When you factor, you first factor anything out that you can, then cancel the common factors.

ex.

35v – 14

_______

49v

7(5v – 2)

____

49v

Factor out the GCF of the numerator, which means you can pull out a 7 from the top and bottom.

If you do that, you can cancel parts out:

5v – 2

______

7v

See, the 49/7 became 7v in the denominator, and the 5v because it cancelled with the numerator's 7.

That should help you to figure it out, without giving you the exact answer.

When you add in an exponent, you do the same thing, but factor out the exponents too.

For ex.

7f^2+f

______

7f+1

7f^2+f can be broken down into

f times (use parenthesis instead of times around the next part,) 7f+1 over (use / instead of over) 7f+1. So, now you can cancel out the factored expression (7f+1) with the denominator, and you're left with f!

With yours, I'll help you with the first part...the z part.

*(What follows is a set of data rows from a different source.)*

Hf2TlGeTe2 (P6_3/mmc) by r2SCAN+rVV10 → ρ_calc 9.27 g/cc, cohesive energy (E_coh) 4.81 eV/atom, N(E_F) 0.375 per eV per atom
IrTb3Te2 (C2/m) by r²SCAN → ρ_calc 9.12 g/cc, formation energy with respect to competing phases 30 meV/atom, N(E_F) 0.52 per eV per atom
1T-VS2 (P-3m1) by r²SCAN → ρ_calc 3.45 g/cc, cohesive energy (E_coh) 4.54 eV/atom, N(E_F) 0.13 per eV per atom
Rh2Pd5Au6Hg2Cd12 (Cmmm) by GGA-PBEsol → ρ_calc 12.91 g/cc, N(E_F) 0.36 per eV per atom
Ti2Ge (Pnma) by r²SCAN → ρ_calc 5.66 g/cc, formation energy with respect to competing phases 37 meV/atom, cohesive energy (E_coh) 5.05 eV/atom, N(E_F) 0.49 per eV per atom
KB4N4 (R-3m) by r2SCAN+rVV10 → ρ_calc 1.43 g/cc, formation energy with respect to competing phases 54 meV/atom, cohesive energy (E_coh) 6.23 eV/atom, N(E_F) 0.10 per eV per atom
Li2CaLuMgAlN4 (P21/m) by r²SCAN → ρ_calc 4.87 g/cc, formation energy with respect to competing phases 54 meV/atom, cohesive energy (E_coh) 4.61 eV/atom
ZrCa2O3 (P6_3/mmc) by r²SCAN → ρ_calc 4.71 g/cc, formation energy with respect to competing phases 80 meV/atom, cohesive energy (E_coh) 6.10 eV/atom
ZnGe2O5 (P2_1/c) by r²SCAN → ρ_calc 5.05 g/cc, formation energy with respect to competing phases 108 meV/atom, cohesive energy (E_coh) 4.61 eV/atom
Ge4TeSe3 (Pmn21) by r2SCAN+rVV10 → ρ_calc 5.62 g/cc, formation energy with respect to competing phases 69 meV/atom, cohesive energy (E_coh) 3.49 eV/atom
Mn13Cr3Si6 (P4mm) by r²SCAN → ρ_calc 6.20 g/cc, cohesive energy (E_coh) 3.89 eV/atom, N(E_F) 0.472 per eV per atom
CsCl-type InPd by r²SCAN → ρ_calc 10.53 g/cc, cohesive energy (E_coh) 3.82 eV/atom, N(E_F) 0.31 per eV per atom
Ba6In2Al10O23(O2) (C2) by r²SCAN → ρ_calc 4.36 g/cc, formation energy with respect to competing phases 68 meV/atom, cohesive energy (E_coh) 5.88 eV/atom
Mg10In2O13 (P-1) by r²SCAN → ρ_calc 4.44 g/cc, formation energy with respect to competing phases 56 meV/atom, cohesive energy (E_coh) 5.05 eV/atom
BeAl2SiN4 (I-42m) by r2SCAN+rVV10 → ρ_calc 3.26 g/cc, formation energy with respect to competing phases 50 meV/atom, cohesive energy (E_coh) 5.94 eV/atom
BiAu2Th5 (I4/mcm) by r2SCAN+rVV10 → ρ_calc 12.74 g/cc, formation energy with respect to competing phases 87 meV/atom, cohesive energy (E_coh) 5.70 eV/atom, N(E_F) 1.17 per eV per atom
Si4Se (Cmcm) by r2SCAN+rVV10 → ρ_calc 2.93 g/cc, cohesive energy (E_coh) 4.50 eV/atom
Ti7N8 (R3m) by r²SCAN → ρ_calc 4.98 g/cc, formation energy with respect to competing phases 37 meV/atom, cohesive energy (E_coh) 6.56 eV/atom, N(E_F) 0.33 per eV per atom
CuLaSb2 (I4/mmm) by r²SCAN → ρ_calc 7.36 g/cc, formation energy with respect to competing phases 9 meV/atom, cohesive energy (E_coh) 4.05 eV/atom, N(E_F) 0.27 per eV per atom
RhBa2O4 (I4/mmm) by r²SCAN → ρ_calc 6.86 g/cc, formation energy with respect to competing phases 10 meV/atom, cohesive energy (E_coh) 5.13 eV/atom, N(E_F) 0.40 per eV per atom
IrPt4NiCu4Te11I4 (C2/m) by r2SCAN+rVV10 → ρ_calc 8.10 g/cc, formation energy with respect to competing phases 98 meV/atom, cohesive energy (E_coh) 3.71 eV/atom, N(E_F) 0.21 per eV per atom
Hf2ScSrN4 (Imma) by r²SCAN → ρ_calc 8.80 g/cc, formation energy with respect to competing phases 121 meV/atom, cohesive energy (E_coh) 6.46 eV/atom, N(E_F) 0.16 per eV per atom
ZnBiBa2O6 (Fm-3m) by r²SCAN → ρ_calc 7.48 g/cc, formation energy with respect to competing phases 69 meV/atom, cohesive energy (E_coh) 4.38 eV/atom, N(E_F) 0.53 per eV per atom
PtV (P4/mmm) by r²SCAN → ρ_calc 14.38 g/cc, formation energy with respect to competing phases 41 meV/atom, cohesive energy (E_coh) 5.81 eV/atom, N(E_F) 0.64 per eV per atom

See if you can figure out the second part of the question you're supposed to answer - the factorization of the y part (part 2). You can factor out a z, so you can cancel both the top and bottom z's, and no, I'm not sleeping...zzzz. ;)

z(z^4)y6/zy^4

The z's cancel out and you end up with z^4(y^2) as the first answer. It's y^2nd power (still part of 1) because you subtract the denominator's exponent from the numerator's exponent (using the like terms...the y's). So...y^6-y^4=y^2. Now, all you have to do is figure out the 2nd part of the question. Be careful, your teacher either goofed or she is trying to snag you, or you wrote out the question incorrectly. You can't factor out a y^5 unless there is a y^5th there...unless, of course, you meant: z^7y^5/zy^4 was the original problem she gave you?